Published on: February 14, 2018
by Kate McMahon“I’m so sorry we are unable to show you that mattress right now. Someone is napping on it.”
– A cheerful Casper sales representative
Yes, you read that right. Napping. It is rare that I am rendered speechless while shopping, but I certainly was that afternoon at the Casper retail store in a suburban mall.
My 22-year-old daughter was interested in purchasing an online Casper bed-in-a-box mattress for her first apartment. It was well-reviewed by her friends, but I was more than skeptical. A bed in a box? I insisted we drive 45 minutes to a Casper showroom and really get a feel for the product before hitting click online.
What we failed to do was schedule an appointment for a 30-minute in-store test nap behind a heavy curtain. Who knew?

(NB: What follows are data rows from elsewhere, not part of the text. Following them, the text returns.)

Computed values

Crystal	Space group	Case	lab value	Theory	Remark	Result
ZrTi3O8	C2/m	at 6 GPa	-	rigid-ion Morse (force field)	-	cell volume per atom 11 Å3/atom
ThRh2	P63/mmc	at 4.5 GPa	-	GGA-PBEsol	without LO-TO splitting	highest optical phonon frequency at Γ 165 1/cm
YInAlN₃	P-3m1, #164	P-3m1 site ordering, fraction of unlike pairs = 33%	-	GGA-PBE	-	crystal density 6.242 g cm⁻³; average nearest-neighbour interatomic distance 2.262 Å; a-axis length 3.263 Å; lattice parameter c 15.73 Å
Sn₈S₃Se₃Te₂	Pm, #6	-	-	SevenNet-0 (machine-learned potential)	doubtful: it includes the strain energy of another functional's geometry	ΔE_f -0.4 eV atom⁻¹
SrCu₂O₂	I4₁/amd, #141	biaxially strained by -1.6% in the (001) plane	-	GGA-PBE	-	out-of-plane strain ε_⊥ for the (001) orientation 1.168 %
ZrTi₃Si₄	Cmc2₁, #36	-	-	r2SCAN+rVV10	doubtful: it includes the strain energy of another functional's geometry	ΔE_f -0.8 eV atom⁻¹
InAl₃O₆	R3, #146	biaxially strained by +2% in the (0001) plane	-	PBEsol+D3(BJ)	-	total energy per atom referenced to zero strain 11.17 meV/atom; mean in-plane stress (negative in compression) 9.284 GPa
Ti₄Si₃Ge	P2/m, #10	biaxially strained by +2% in the (100) plane, cell otherwise fixed	-	r2SCAN meta-GGA	-	average nearest-neighbour interatomic distance 2.665 Å; shortest bond length from Si to its first coordination sphere 2.641 Å; maximum distance from Si to its first-shell neighbors 3.031 Å
rutile titanium dioxide	P4₂/mnm, #136	7.5 GPa	TiO2 (rutile, P42/mnm) at ambient pressure: band gap = 3.0 eV	GW (G0W0@PBE)	-	computed band gap 3.2 eV
potassium chloride	P6₃/mmc, #194	-	KCl (Fm-3m): band gap = 8.7 eV	PBEsol+D3	-	computed band gap 4.9 eV
Al4P2AsSb	Cm	-	-	DFT-LDA	doubtful	electron effective mass m* 0.34 m₀
Au₄In₇Sn	P-43m, #215	-	-	DFT-LDA	-	ΔE_f -0.2 eV atom⁻¹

When we asked if there might be another opportunity to see the mattress and foundation, the sales rep said to come back in 20 minutes and hopefully get in before the next scheduled napper. We returned, we tested the mattress, and we purchased.
If you had told me five years ago I would actually buy a bed in a box online, and put the frame, foundation and mattress together with my daughter, I would have been – yes - speechless.
Casper is but one of the bed-in-a-box brands disrupting the mattress industry. In 2007, a Tennessee machinist named Bill Bradley designed and built the first bed-in-a-box and trademarked the name. But it wasn’t until 2014 – when Casper launched and was joined by competitors Tuft & Needle and Leesa – that the online boxed beds picked up momentum. Scores of start-ups such as Purple, Ghostbed and WinkBeds are increasing the pressure on traditional heavyweights Mattress Firm, 1-800-Mattress and department stores.
According to the trade publication Furniture Today, direct-to-consumer mattress companies now make up 12% of the market, up from 6% in 2014. (Amazon, of course, is the No.1 e-commerce mattress seller.) The boxed products have earned positive buzz on social media and also from the extensive testing lab at Consumer Reports, which found that several brands perform at a level of Good to Excellent for sleepers of every body size and sleeping style.
Most of the boxed mattresses are made of compressed foam that springs into shape once the plastic wrapping is removed. The size of our Casper box was manageable, but the weight (92 pounds for a queen-size mattress) was the challenge and required two of us. The price, including free delivery, was comparable to a middle-of-the-line name brand mattress from a brick-and-mortar store. (Casper offers “white-glove delivery” including set-up for an additional $75).
For skeptics like me, Casper has opened 18 showrooms across the country and has a twin size sample of its most affordable mattress – the Essential – on display at select Target stores. (Targets also sells Casper bedding and accessories online and at most stores, and invested $75 million in the brand last year.) Leesa mattresses can now be found at some 80 West Elm furniture stores.
Almost all of the brands offer liberal trial periods – up to 100 days – with a full refund. Some will arrange for the rejected mattress to be picked up or donated to charity. Consumer Reports cited data showing 7% of bed-in-a-box purchases are returned, compared to 2.2% returned at Mattress Firm.
What’s the takeaway here? Clearly, this is a dynamic category, with Casper and Tuft & Needle showing huge revenue growth and competitors coming up with new innovations almost daily.
I recently received a news release with the following headline: “Sleepiphany Unveils a Mattress that Disrupts Bed-in-Box Category.” The mattress features five different layers – each with its own feel and function – that consumers can adjust and combine to reach a desired “responsive sleep system.” The company promises “hundreds of possibilities” and even “dual-sided adjustability” so partners can choose their comfort level.
I think it’s a safe bet that companies caught napping amid the changing technology and marketing in this category - like pretty much every category - will understand the true meaning of “you snooze, you lose.”